[v2] Add a new acquire resource to query vcpu statistics

[RFC PATCH v2 0/2] Add a new acquire resource to query vcpu statistics

Posted by Matias Ezequiel Vara Larsen 1 year, 6 months ago

Hello all,

The purpose of this RFC is to get feedback about a new acquire resource that
exposes vcpu statistics for a given domain. The current mechanism to get those
statistics is by querying the hypervisor. This mechanism relies on a hypercall
and holds the domctl spinlock during its execution. When a pv tool like xcp-rrdd
periodically samples these counters, it ends up affecting other paths that share
that spinlock. By using acquire resources, the pv tool only requires a few
hypercalls to set the shared memory region and samples are got without issuing
any other hypercall. The original idea has been suggested by Andrew Cooper to
which I have been discussing about how to implement the current PoC. You can
find the RFC patch series at [1]. The series is rebased on top of stable-4.15.

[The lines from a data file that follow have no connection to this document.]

Relaxed structures: Fm-3m Na2S(111) on Fd-3m Si(111)

3 cells of Na2S(111) on 4 of Si(111), with [11-2] along [10-1]; the film is strained by −3.2% and −3.2% in the plane and +2.1% along its normal. The learned potential PET-MAD placed the film on the substrate, for up to three pairs of terminations. DFT then relaxed up to 6 Å on each side of the interface, with the rest of the substrate held and the rest of the film rigid, and the same atoms of each slab alone.

The interface (4 H, 30 Na, 15 S and 64 Si atoms), relaxed in r2SCAN+rVV10:
113
Lattice="7.6806 0 0 -3.8403 6.6516 0 0 0 57.6" pbc="T T F"
H 0.012 0.006 6.658
H 3.852 0.006 6.658
H -1.909 3.332 6.658
H 1.932 3.332 6.658
Si 0.009 0.004 8.152
Si 3.849 0.004 8.152
Si -1.912 3.33 8.152
Si 1.929 3.33 8.152
Si 1.928 1.111 8.908
Si 5.768 1.111 8.908
Si 0.008 4.437 8.908
Si 3.848 4.437 8.908
Si 1.929 1.112 11.257
Si 5.77 1.112 11.257
Si 0.009 4.438 11.257
Si 3.85 4.438 11.257
Si 0.01 2.22 12.037
Si 3.85 2.22 12.037
Si -1.911 5.546 12.037
Si 1.93 5.546 12.037
Si 0 2.217 14.384
Si 3.84 2.217 14.384
Si -1.92 5.543 14.384
Si 1.92 5.543 14.384
Si 0 0 15.168
Si 3.84 0 15.168
Si -1.92 3.326 15.168
Si 1.92 3.326 15.168
Si 0 0 17.519
Si 3.84 0 17.519
Si -1.92 3.326 17.519
Si 1.92 3.326 17.519
Si 1.92 1.109 18.303
Si 5.76 1.109 18.303
Si 0 4.434 18.303
Si 3.84 4.434 18.303
Si 1.92 1.109 20.655
Si 5.76 1.109 20.655
Si 0 4.434 20.655
Si 3.84 4.434 20.655
Si 0 2.217 21.439
Si 3.84 2.217 21.439
Si -1.92 5.543 21.439
Si 1.92 5.543 21.439
Si 0 2.217 23.79
Si 3.84 2.217 23.79
Si -1.92 5.543 23.79
Si 1.92 5.543 23.79
Si 0 0 24.574
Si 3.84 0 24.574
Si -1.92 3.326 24.574
Si 1.92 3.326 24.574
Si 3.846 0.005 26.927
Si 1.911 3.332 26.926
Si 3.837 6.647 26.926
Si 5.758 3.326 26.971
Si 1.92 1.111 27.671
Si 5.766 1.089 27.728
Si 3.815 4.439 27.719
Si 0.01 4.454 27.721
Si 1.894 1.11 30.054
Si 5.829 1.097 30.103
Si 3.795 4.41 30.091
Si -0.034 4.492 30.087
Si 3.855 2.16 30.647
Si -1.994 5.561 30.747
Si 0.036 2.283 30.772
Si 1.902 5.539 30.996
S 1.905 5.507 33.239
Na -0.491 1.257 33.341
Na 3.278 3.034 33.312
Na -0.907 5.467 33.348
S 1.914 1.043 34.783
S 5.737 3.257 34.758
Na 4.485 1.019 35.451
Na 0.618 3.257 35.497
Na 4.449 5.475 35.471
Na 1.912 1.037 37.481
Na 5.735 3.255 37.47
Na 1.903 5.473 37.78
S 4.472 1.027 38.49
S 0.627 3.267 38.485
S 4.45 5.473 38.486
Na 7.023 1.038 39.485
Na 3.183 3.256 39.485
Na -0.657 5.473 39.485
Na 4.463 1.038 41.337
Na 0.623 3.255 41.337
Na 4.463 5.472 41.337
S 7.024 1.038 42.321
S 3.184 3.255 42.321
S -0.656 5.473 42.321
Na 1.903 1.038 43.303
Na 5.743 3.256 43.303
Na 1.903 5.473 43.303
Na 7.023 1.038 45.155
Na 3.183 3.255 45.155
Na -0.658 5.472 45.155
S 1.904 1.038 46.139
S 5.744 3.255 46.139
S 1.904 5.473 46.139
Na 4.462 1.037 47.118
Na 0.621 3.254 47.118
Na 4.462 5.471 47.118
Na 1.911 1.041 48.946
Na 5.752 3.258 48.946
Na 1.911 5.475 48.946
S 4.472 1.042 49.964
S 0.632 3.259 49.964
S 4.472 5.476 49.964
Na 7.03 1.04 50.887
Na 3.19 3.257 50.887
Na -0.65 5.474 50.887

The strained slab of Fm-3m Na2S(111) alone (30 Na and 15 S atoms), relaxed in r2SCAN+rVV10:
45
Lattice="7.6806 0 0 -3.8403 6.6516 0 0 0 30.24" pbc="T T F"
Na 7.02 1.042 6.561
Na 3.186 3.259 6.561
Na -0.655 5.477 6.559
S 1.907 1.041 7.485
S 5.747 3.26 7.486
S 1.907 5.476 7.485
Na 4.467 1.042 8.506
Na 0.627 3.257 8.503
Na 4.467 5.477 8.505
Na 1.902 1.039 10.325
Na 5.742 3.258 10.32
Na 1.9 5.473 10.326
S 4.464 1.041 11.307
S 0.622 3.257 11.31
S 4.463 5.475 11.31
Na 7.023 1.041 12.279
Na 3.183 3.258 12.279
Na -0.658 5.476 12.279
Na 4.462 1.04 14.131
Na 0.622 3.257 14.131
Na 4.462 5.475 14.131
S 7.024 1.041 15.114
S 3.184 3.258 15.114
S -0.657 5.475 15.114
Na 1.902 1.041 16.097
Na 5.743 3.258 16.097
Na 1.903 5.476 16.097
Na 7.023 1.04 17.949
Na 3.182 3.257 17.949
Na -0.658 5.475 17.949
S 1.903 1.041 18.933
S 5.744 3.258 18.933
S 1.903 5.475 18.933
Na 4.461 1.04 19.912
Na 0.621 3.257 19.912
Na 4.461 5.474 19.912
Na 1.911 1.044 21.739
Na 5.751 3.261 21.739
Na 1.911 5.478 21.739
S 4.472 1.045 22.758
S 0.632 3.262 22.758
S 4.472 5.479 22.758
Na 7.03 1.042 23.681
Na 3.189 3.26 23.681
Na -0.651 5.477 23.681

Relaxed structures: AgInSn2

In AgInSn2, every In atom was replaced by Cu, Ga, Sb or Au. Each began in the structure of AgInSn2, and the atoms and the lattice relaxed within its symmetry.

AgInSn2 (P4/mmm), relaxed in LDA (VASP):
{"group": "P4/mmm", "cell": {"a": 3.259, "c": 8.635}, "sites": [["Ag", "1a", 0, 0, 0], ["In", "1b", 0, 0, 0.5], ["Sn", "2h", 0.5, 0.5, 0.2202]]}

AgInSn2 (P4/mmm), relaxed in r2SCAN+rVV10+SOC (our DFT code):
{"group": "P4/mmm", "cell": {"a": 3.286, "c": 8.822}, "sites": [["Ag", "1a", 0, 0, 0], ["In", "1b", 0, 0, 0.5], ["Sn", "2h", 0.5, 0.5, 0.222]]}

AgInSn2 (P4/mmm), relaxed in SCAN+rVV10 (VASP) (doubtful: it relaxed to a cell whose proportions differ from the given one's by over 8%):
{"group": "P4/mmm", "cell": {"a": 3.195, "c": 9.449}, "sites": [["Ag", "1a", 0, 0, 0], ["In", "1b", 0, 0, 0.5], ["Sn", "2h", 0.5, 0.5, 0.2151]]}

AgInSn2 (P4/mmm), relaxed in HSEsol (our DFT code):
{"group": "P4/mmm", "cell": {"a": 3.29, "c": 8.756}, "sites": [["Ag", "1a", 0, 0, 0], ["In", "1b", 0, 0, 0.5], ["Sn", "2h", 0.5, 0.5, 0.2191]]}

AgInSn2 (P4/mmm), relaxed in WC (SIESTA):
{"group": "P4/mmm", "cell": {"a": 3.301, "c": 8.843}, "sites": [["Ag", "1a", 0, 0, 0], ["In", "1b", 0, 0, 0.5], ["Sn", "2h", 0.5, 0.5, 0.2196]]}

AgCuSn2 (P4/mmm), unstable to distortion according to a learned potential, relaxed in r2SCAN+rVV10+SOC (our DFT code):
{"group": "P4/mmm", "cell": {"a": 3.113, "c": 8.132}, "sites": [["Ag", "1a", 0, 0, 0], ["Cu", "1b", 0, 0, 0.5], ["Sn", "2h", 0.5, 0.5, 0.2745]]}

AgCuSn2 (P4/mmm), unstable to distortion according to a learned potential, relaxed in SCAN+rVV10 (VASP):
{"group": "P4/mmm", "cell": {"a": 3.105, "c": 8.158}, "sites": [["Ag", "1a", 0, 0, 0], ["Cu", "1b", 0, 0, 0.5], ["Sn", "2h", 0.5, 0.5, 0.2751]]}

AgCuSn2 (P4/mmm), unstable to distortion according to a learned potential, relaxed in HSEsol (our DFT code):
{"group": "P4/mmm", "cell": {"a": 3.07, "c": 8.292}, "sites": [["Ag", "1a", 0, 0, 0], ["Cu", "1b", 0, 0, 0.5], ["Sn", "2h", 0.5, 0.5, 0.2711]]}

AgCuSn2 (P4/mmm), unstable to distortion according to a learned potential, relaxed in WC (SIESTA):
{"group": "P4/mmm", "cell": {"a": 3.138, "c": 8.017}, "sites": [["Ag", "1a", 0, 0, 0], ["Cu", "1b", 0, 0, 0.5], ["Sn", "2h", 0.5, 0.5, 0.2712]]}

AgGaSn2 (P4/mmm), relaxed in r2SCAN (our DFT code):
{"group": "P4/mmm", "cell": {"a": 3.275, "c": 8.325}, "sites": [["Ag", "1a", 0, 0, 0], ["Ga", "1b", 0, 0, 0.5], ["Sn", "2h", 0.5, 0.5, 0.243]]}

AgGaSn2 (P4/mmm), relaxed in PBEsol (our DFT code):
{"group": "P4/mmm", "cell": {"a": 3.252, "c": 8.205}, "sites": [["Ag", "1a", 0, 0, 0], ["Ga", "1b", 0, 0, 0.5], ["Sn", "2h", 0.5, 0.5, 0.2404]]}

AgGaSn2 (P4/mmm), relaxed in r2SCAN+rVV10+SOC (our DFT code):
{"group": "P4/mmm", "cell": {"a": 3.249, "c": 8.293}, "sites": [["Ag", "1a", 0, 0, 0], ["Ga", "1b", 0, 0, 0.5], ["Sn", "2h", 0.5, 0.5, 0.2428]]}

AgGaSn2 (P4/mmm), relaxed in SCAN+rVV10 (VASP):
{"group": "P4/mmm", "cell": {"a": 3.26, "c": 8.245}, "sites": [["Ag", "1a", 0, 0, 0], ["Ga", "1b", 0, 0, 0.5], ["Sn", "2h", 0.5, 0.5, 0.2421]]}

AgGaSn2 (P4/mmm), relaxed in HSE06 (our DFT code):
{"group": "P4/mmm", "cell": {"a": 3.285, "c": 8.396}, "sites": [["Ag", "1a", 0, 0, 0], ["Ga", "1b", 0, 0, 0.5], ["Sn", "2h", 0.5, 0.5, 0.2398]]}

AgGaSn2 (P4/mmm), relaxed in HSEsol (our DFT code):
{"group": "P4/mmm", "cell": {"a": 3.249, "c": 8.257}, "sites": [["Ag", "1a", 0, 0, 0], ["Ga", "1b", 0, 0, 0.5], ["Sn", "2h", 0.5, 0.5, 0.2389]]}

AgGaSn2 (P4/mmm), relaxed in WC (SIESTA):
{"group": "P4/mmm", "cell": {"a": 3.272, "c": 8.286}, "sites": [["Ag", "1a", 0, 0, 0], ["Ga", "1b", 0, 0, 0.5], ["Sn", "2h", 0.5, 0.5, 0.2393]]}

AgSbSn2 (P4/mmm), unstable to distortion according to a learned potential, relaxed in r2SCAN+rVV10+SOC (our DFT code):
{"group": "P4/mmm", "cell": {"a": 3.274, "c": 8.98}, "sites": [["Ag", "1a", 0, 0, 0], ["Sb", "1b", 0, 0, 0.5], ["Sn", "2h", 0.5, 0.5, 0.2197]]}

AgSbSn2 (P4/mmm), unstable to distortion according to a learned potential, relaxed in SCAN+rVV10 (VASP):
{"group": "P4/mmm", "cell": {"a": 3.269, "c": 8.968}, "sites": [["Ag", "1a", 0, 0, 0], ["Sb", "1b", 0, 0, 0.5], ["Sn", "2h", 0.5, 0.5, 0.2204]]}

AgSbSn2 (P4/mmm), unstable to distortion according to a learned potential, relaxed in WC (SIESTA):
{"group": "P4/mmm", "cell": {"a": 3.308, "c": 8.897}, "sites": [["Ag", "1a", 0, 0, 0], ["Sb", "1b", 0, 0, 0.5], ["Sn", "2h", 0.5, 0.5, 0.2176]]}

AgAuSn2 (P4/mmm), unstable to distortion according to a learned potential, relaxed in PBEsol (our DFT code):
{"group": "P4/mmm", "cell": {"a": 3.246, "c": 7.981}, "sites": [["Ag", "1a", 0, 0, 0], ["Au", "1b", 0, 0, 0.5], ["Sn", "2h", 0.5, 0.5, 0.2543]]}

AgAuSn2 (P4/mmm), unstable to distortion according to a learned potential, relaxed in LDA (VASP):
{"group": "P4/mmm", "cell": {"a": 3.219, "c": 7.906}, "sites": [["Ag", "1a", 0, 0, 0], ["Au", "1b", 0, 0, 0.5], ["Sn", "2h", 0.5, 0.5, 0.2531]]}

AgAuSn2 (P4/mmm), unstable to distortion according to a learned potential, relaxed in r2SCAN+rVV10+SOC (our DFT code):
{"group": "P4/mmm", "cell": {"a": 3.217, "c": 8.181}, "sites": [["Ag", "1a", 0, 0, 0], ["Au", "1b", 0, 0, 0.5], ["Sn", "2h", 0.5, 0.5, 0.2574]]}

AgAuSn2 (P4/mmm), unstable to distortion according to a learned potential, relaxed in SCAN+rVV10 (VASP):
{"group": "P4/mmm", "cell": {"a": 3.225, "c": 8.136}, "sites": [["Ag", "1a", 0, 0, 0], ["Au", "1b", 0, 0, 0.5], ["Sn", "2h", 0.5, 0.5, 0.2589]]}

AgAuSn2 (P4/mmm), unstable to distortion according to a learned potential, relaxed in HSE06 (our DFT code):
{"group": "P4/mmm", "cell": {"a": 3.221, "c": 8.456}, "sites": [["Ag", "1a", 0, 0, 0], ["Au", "1b", 0, 0, 0.5], ["Sn", "2h", 0.5, 0.5, 0.2609]]}

AgAuSn2 (P4/mmm), unstable to distortion according to a learned potential, relaxed in HSEsol (our DFT code):
{"group": "P4/mmm", "cell": {"a": 3.151, "c": 8.457}, "sites": [["Ag", "1a", 0, 0, 0], ["Au", "1b", 0, 0, 0.5], ["Sn", "2h", 0.5, 0.5, 0.258]]}

AgAuSn2 (P4/mmm), unstable to distortion according to a learned potential, relaxed in WC (SIESTA):
{"group": "P4/mmm", "cell": {"a": 3.287, "c": 7.894}, "sites": [["Ag", "1a", 0, 0, 0], ["Au", "1b", 0, 0, 0.5], ["Sn", "2h", 0.5, 0.5, 0.254]]}

AgAuSn2 (P4/mmm), held on the lattice of AgInSn2, relaxed in r2SCAN (our DFT code):
{"group": "P4/mmm", "cell": {"a": 3.303, "c": 8.928}, "sites": [["Ag", "1a", 0, 0, 0], ["Au", "1b", 0, 0, 0.5], ["Sn", "2h", 0.5, 0.5, 0.2701]]}

AgAuSn2 (P4/mmm), held on the lattice of AgInSn2, relaxed in PBEsol (our DFT code):
{"group": "P4/mmm", "cell": {"a": 3.287, "c": 8.727}, "sites": [["Ag", "1a", 0, 0, 0], ["Au", "1b", 0, 0, 0.5], ["Sn", "2h", 0.5, 0.5, 0.2638]]}

AgAuSn2 (P4/mmm), held on the lattice of AgInSn2, relaxed in r2SCAN+rVV10+SOC (our DFT code):
{"group": "P4/mmm", "cell": {"a": 3.286, "c": 8.822}, "sites": [["Ag", "1a", 0, 0, 0], ["Au", "1b", 0, 0, 0.5], ["Sn", "2h", 0.5, 0.5, 0.2693]]}

AgAuSn2 (P4/mmm), held on the lattice of AgInSn2, relaxed in SCAN+rVV10 (VASP) (doubtful: it relaxed to a cell whose proportions differ from the given one's by over 8%):
{"group": "P4/mmm", "cell": {"a": 3.194, "c": 9.452}, "sites": [["Ag", "1a", 0, 0, 0], ["Au", "1b", 0, 0, 0.5], ["Sn", "2h", 0.5, 0.5, 0.2775]]}

AgAuSn2 (P4/mmm), held on the lattice of AgInSn2, relaxed in HSE06 (our DFT code):
{"group": "P4/mmm", "cell": {"a": 3.326, "c": 8.927}, "sites": [["Ag", "1a", 0, 0, 0], ["Au", "1b", 0, 0, 0.5], ["Sn", "2h", 0.5, 0.5, 0.2724]]}

AgAuSn2 (P4/mmm), held on the lattice of AgInSn2, relaxed in HSEsol (our DFT code):
{"group": "P4/mmm", "cell": {"a": 3.29, "c": 8.754}, "sites": [["Ag", "1a", 0, 0, 0], ["Au", "1b", 0, 0, 0.5], ["Sn", "2h", 0.5, 0.5, 0.2691]]}

AgAuSn2 (P4/mmm), held on the lattice of AgInSn2, relaxed in WC (SIESTA):
{"group": "P4/mmm", "cell": {"a": 3.3, "c": 8.845}, "sites": [["Ag", "1a", 0, 0, 0], ["Au", "1b", 0, 0, 0.5], ["Sn", "2h", 0.5, 0.5, 0.2638]]}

I am currently a bit blocked on 1) what to expose and 2) how to expose it. For
1), I decided to expose what xcp-rrdd is querying, e.g., XEN_DOMCTL_getvcpuinfo.
More precisely, xcp-rrd gets runstate.time[RUNSTATE_running]. This is a uint64_t
counter. However, the time spent in other states may be interesting too.
Regarding 2), I am not sure if simply using an array of uint64_t is enough or if
a different interface should be exposed. The remaining question is when to get
new values. For the moment, I am updating this counter during
vcpu_runstate_change().

The current series includes a simple pv tool that shows how this new interface is
used. This tool maps the counter and periodically samples it.

Any feedback/help would be appreciated.

Thanks, Matias.

[1] https://github.com/MatiasVara/xen/tree/feature_stats

Changes in v2:
- rework to ensure that consumer fetches consistent data

Changes in v1:
- rework how the resource is allocated and released
- rework when the resource is allocated that happens only when the resource is
  requested 
- rework the structure shared between the tool and Xen to make it extensible to
  new counters and declare it in a public header

There are still the following questions:
   - resource shall be released when there are no more readers otherwise we keep
     updating it during a hot path
   - one frame can host up to 512 vcpus. Should I check to this limit when
     updating? Should it be possible to allocate more than one frame for vcpu
     counters? 

Matias Ezequiel Vara Larsen (2):
  xen/memory : Add a stats_table resource type
  tools/misc: Add xen-vcpus-stats tool

 tools/misc/Makefile          |  6 +++
 tools/misc/xen-vcpus-stats.c | 87 +++++++++++++++++++++++++++++++++
 xen/arch/x86/hvm/hvm.c       |  2 +
 xen/common/memory.c          | 94 ++++++++++++++++++++++++++++++++++++
 xen/common/sched/core.c      | 16 ++++++
 xen/include/public/memory.h  |  3 ++
 xen/include/public/vcpu.h    | 16 ++++++
 xen/include/xen/mm.h         |  2 +
 xen/include/xen/sched.h      |  5 ++
 9 files changed, 231 insertions(+)
 create mode 100644 tools/misc/xen-vcpus-stats.c

-- 
2.25.1

API/ABIs: Re: [RFC PATCH v2 0/2] Add a new acquire resource to query vcpu statistics

Posted by Andrew Cooper 1 year, 2 months ago

A discussion about forward extensible APIs and ABIs here.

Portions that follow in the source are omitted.